▶ **Directions**: From the entries below, reproduce exactly the line containing "Films of Sc4FeTe", the line containing "Sc 2.025 6.637 8.22", and every line in between, with nothing added.

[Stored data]
((

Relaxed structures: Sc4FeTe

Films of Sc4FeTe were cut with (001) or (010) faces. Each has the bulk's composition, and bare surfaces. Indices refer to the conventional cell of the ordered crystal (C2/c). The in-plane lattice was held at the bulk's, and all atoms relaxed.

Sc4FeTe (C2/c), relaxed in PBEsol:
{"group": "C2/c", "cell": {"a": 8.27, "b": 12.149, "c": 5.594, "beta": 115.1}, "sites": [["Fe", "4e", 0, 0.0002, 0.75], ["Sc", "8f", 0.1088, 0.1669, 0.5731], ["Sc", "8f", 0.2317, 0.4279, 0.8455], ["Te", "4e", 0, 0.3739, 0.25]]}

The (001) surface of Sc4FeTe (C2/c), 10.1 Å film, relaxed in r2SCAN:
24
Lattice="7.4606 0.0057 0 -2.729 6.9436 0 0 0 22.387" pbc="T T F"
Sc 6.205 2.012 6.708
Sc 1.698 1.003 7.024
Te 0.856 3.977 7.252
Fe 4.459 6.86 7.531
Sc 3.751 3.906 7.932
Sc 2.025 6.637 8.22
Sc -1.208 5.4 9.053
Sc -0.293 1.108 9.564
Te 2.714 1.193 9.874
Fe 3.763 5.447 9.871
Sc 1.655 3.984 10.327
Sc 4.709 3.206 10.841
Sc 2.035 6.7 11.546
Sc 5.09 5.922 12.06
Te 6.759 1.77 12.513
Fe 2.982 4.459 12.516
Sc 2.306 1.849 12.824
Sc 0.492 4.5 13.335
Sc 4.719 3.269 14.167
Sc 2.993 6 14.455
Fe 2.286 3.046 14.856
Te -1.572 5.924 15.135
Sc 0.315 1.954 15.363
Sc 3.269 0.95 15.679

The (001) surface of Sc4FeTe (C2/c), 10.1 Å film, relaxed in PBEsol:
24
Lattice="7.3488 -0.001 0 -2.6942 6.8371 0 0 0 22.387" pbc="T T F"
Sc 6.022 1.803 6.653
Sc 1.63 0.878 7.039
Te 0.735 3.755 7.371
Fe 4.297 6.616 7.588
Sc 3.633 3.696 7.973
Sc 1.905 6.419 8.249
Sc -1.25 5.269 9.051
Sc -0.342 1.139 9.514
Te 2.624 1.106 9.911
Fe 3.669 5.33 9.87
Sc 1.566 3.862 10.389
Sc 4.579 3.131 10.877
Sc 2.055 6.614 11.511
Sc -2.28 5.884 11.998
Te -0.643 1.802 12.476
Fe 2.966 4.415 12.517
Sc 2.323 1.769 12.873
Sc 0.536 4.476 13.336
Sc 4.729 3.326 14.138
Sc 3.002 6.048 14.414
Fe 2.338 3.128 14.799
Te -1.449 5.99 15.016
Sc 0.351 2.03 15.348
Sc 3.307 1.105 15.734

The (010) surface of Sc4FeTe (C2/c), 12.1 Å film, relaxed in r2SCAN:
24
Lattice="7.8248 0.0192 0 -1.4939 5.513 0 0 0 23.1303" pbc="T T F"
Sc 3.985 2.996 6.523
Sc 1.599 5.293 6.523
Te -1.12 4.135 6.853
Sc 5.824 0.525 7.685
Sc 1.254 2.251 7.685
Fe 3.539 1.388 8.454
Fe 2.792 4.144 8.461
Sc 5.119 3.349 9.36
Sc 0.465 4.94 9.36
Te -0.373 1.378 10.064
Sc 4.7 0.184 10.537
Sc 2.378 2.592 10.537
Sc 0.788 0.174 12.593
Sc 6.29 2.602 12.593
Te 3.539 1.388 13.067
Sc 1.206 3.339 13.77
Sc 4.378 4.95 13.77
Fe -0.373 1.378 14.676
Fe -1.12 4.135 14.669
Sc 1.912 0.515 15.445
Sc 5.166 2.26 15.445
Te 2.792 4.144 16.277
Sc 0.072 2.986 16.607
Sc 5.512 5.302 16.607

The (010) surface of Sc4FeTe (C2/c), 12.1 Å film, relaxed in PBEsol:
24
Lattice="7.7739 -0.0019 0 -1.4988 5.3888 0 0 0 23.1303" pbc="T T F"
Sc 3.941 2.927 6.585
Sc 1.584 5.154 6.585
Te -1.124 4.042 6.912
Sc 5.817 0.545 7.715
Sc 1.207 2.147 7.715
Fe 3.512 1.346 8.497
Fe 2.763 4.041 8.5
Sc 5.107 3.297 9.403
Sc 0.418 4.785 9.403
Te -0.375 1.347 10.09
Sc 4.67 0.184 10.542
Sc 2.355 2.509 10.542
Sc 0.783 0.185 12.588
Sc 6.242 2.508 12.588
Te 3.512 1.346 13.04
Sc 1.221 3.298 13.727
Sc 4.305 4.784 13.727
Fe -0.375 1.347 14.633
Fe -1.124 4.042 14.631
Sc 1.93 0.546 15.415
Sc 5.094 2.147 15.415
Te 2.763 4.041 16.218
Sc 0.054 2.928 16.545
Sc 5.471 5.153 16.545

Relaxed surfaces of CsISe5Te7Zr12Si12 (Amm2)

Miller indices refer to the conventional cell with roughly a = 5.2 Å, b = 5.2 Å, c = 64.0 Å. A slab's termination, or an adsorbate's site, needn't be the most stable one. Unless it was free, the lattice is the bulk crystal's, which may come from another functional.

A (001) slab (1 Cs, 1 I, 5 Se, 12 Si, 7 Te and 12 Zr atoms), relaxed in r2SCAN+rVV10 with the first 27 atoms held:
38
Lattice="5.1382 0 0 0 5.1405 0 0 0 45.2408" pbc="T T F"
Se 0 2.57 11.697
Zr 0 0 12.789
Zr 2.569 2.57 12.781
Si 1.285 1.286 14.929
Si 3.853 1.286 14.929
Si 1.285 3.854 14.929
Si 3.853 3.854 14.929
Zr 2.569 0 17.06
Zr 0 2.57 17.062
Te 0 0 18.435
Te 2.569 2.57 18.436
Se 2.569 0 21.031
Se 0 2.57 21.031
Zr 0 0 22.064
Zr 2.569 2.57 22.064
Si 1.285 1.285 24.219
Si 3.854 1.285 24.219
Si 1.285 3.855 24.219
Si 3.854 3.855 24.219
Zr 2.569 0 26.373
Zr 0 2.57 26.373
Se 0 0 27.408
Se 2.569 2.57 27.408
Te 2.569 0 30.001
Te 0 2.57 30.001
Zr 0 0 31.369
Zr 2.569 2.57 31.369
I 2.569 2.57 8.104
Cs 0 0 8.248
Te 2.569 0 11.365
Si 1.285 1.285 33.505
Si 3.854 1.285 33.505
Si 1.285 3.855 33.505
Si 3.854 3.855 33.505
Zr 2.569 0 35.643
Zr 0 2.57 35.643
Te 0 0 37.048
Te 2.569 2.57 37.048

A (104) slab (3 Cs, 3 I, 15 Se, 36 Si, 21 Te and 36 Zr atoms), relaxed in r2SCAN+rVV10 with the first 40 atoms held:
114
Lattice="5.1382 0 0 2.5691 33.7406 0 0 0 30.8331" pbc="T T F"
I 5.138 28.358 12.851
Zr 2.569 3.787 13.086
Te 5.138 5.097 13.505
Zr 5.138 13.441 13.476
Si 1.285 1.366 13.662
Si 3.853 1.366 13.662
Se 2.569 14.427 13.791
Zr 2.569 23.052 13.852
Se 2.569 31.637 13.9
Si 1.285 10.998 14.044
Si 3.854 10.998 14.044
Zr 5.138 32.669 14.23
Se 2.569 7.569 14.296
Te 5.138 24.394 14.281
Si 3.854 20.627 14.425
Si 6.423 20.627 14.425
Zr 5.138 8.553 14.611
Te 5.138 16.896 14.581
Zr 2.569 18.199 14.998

))

▶ **Output of the exercise**:
Films of Sc4FeTe were cut with (001) or (010) faces. Each has the bulk's composition, and bare surfaces. Indices refer to the conventional cell of the ordered crystal (C2/c). The in-plane lattice was held at the bulk's, and all atoms relaxed.

Sc4FeTe (C2/c), relaxed in PBEsol:
{"group": "C2/c", "cell": {"a": 8.27, "b": 12.149, "c": 5.594, "beta": 115.1}, "sites": [["Fe", "4e", 0, 0.0002, 0.75], ["Sc", "8f", 0.1088, 0.1669, 0.5731], ["Sc", "8f", 0.2317, 0.4279, 0.8455], ["Te", "4e", 0, 0.3739, 0.25]]}

The (001) surface of Sc4FeTe (C2/c), 10.1 Å film, relaxed in r2SCAN:
24
Lattice="7.4606 0.0057 0 -2.729 6.9436 0 0 0 22.387" pbc="T T F"
Sc 6.205 2.012 6.708
Sc 1.698 1.003 7.024
Te 0.856 3.977 7.252
Fe 4.459 6.86 7.531
Sc 3.751 3.906 7.932
Sc 2.025 6.637 8.22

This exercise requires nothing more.